Community development can contribute to outcomes in many different policy fields: community safety and crime reduction, culture and the arts, education, environment and sustainable development, health and well-being, housing, planning, regeneration and local economic development among them. However, as the following sections demonstrate, many of these issues cannot be divided neatly into policy silos or dealt with by separate professional disciplines. Community development strategies that reduce inequalities and community tensions generally, for example, also aim to improve well-being, living conditions and life chances.
Fear of crime and nuisance behaviours are real issues for many communities. On the one hand, they make people unwilling to engage; on the other, legitimate unease can be whipped up into vigilante campaigns – against street sex work or ‘county lines’ drugs dealing, for example. While residents might understandably want to take action to protect their neighbourhood, local communities should be persuaded to organise group activities that minimise harms without confronting the perpetrators. By addressing milder forms of vandalism or dangerous and antisocial behaviour, community development can increase people’s sense of local pride and mutual responsibility, thus giving them confidence to address more serious issues.

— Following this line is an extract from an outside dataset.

Relaxed structures: BaAl2TiO6

In BaAl2TiO6, every Ti atom was replaced by Zr or Hf. Each began in the structure of BaAl2TiO6, and the atoms and the lattice relaxed within its symmetry.

BaAl2TiO6 (R32), unstable to distortion according to a learned potential, relaxed in r2SCAN (our DFT code):
{"group": "R32", "cell": {"a": 5.286, "c": 13.368}, "sites": [["Al", "6c", 0, 0, 0.259], ["Ba", "3a", 0, 0, 0], ["O", "9d", 0, 0.465, 0], ["O", "9e", 0, 0.6416, 0.5], ["Ti", "3b", 0, 0, 0.5]]}

BaAl2TiO6 (R32), unstable to distortion according to a learned potential, relaxed in PBEsol (our DFT code):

Community safety strategies cover several issues that trouble both policy makers and local communities, including domestic violence and hate crimes. Community development approaches have been used by public authorities and voluntary organisations to improve community safety, for example in relation to arson, gang violence, traffic accidents and/or nuisance behaviour. These involve public and peer education about risks, alongside a commitment to listening to community concerns, developing solutions that will work in given circumstances and generally trying to improve relations between community members and public services such as the police, firefighters and planners.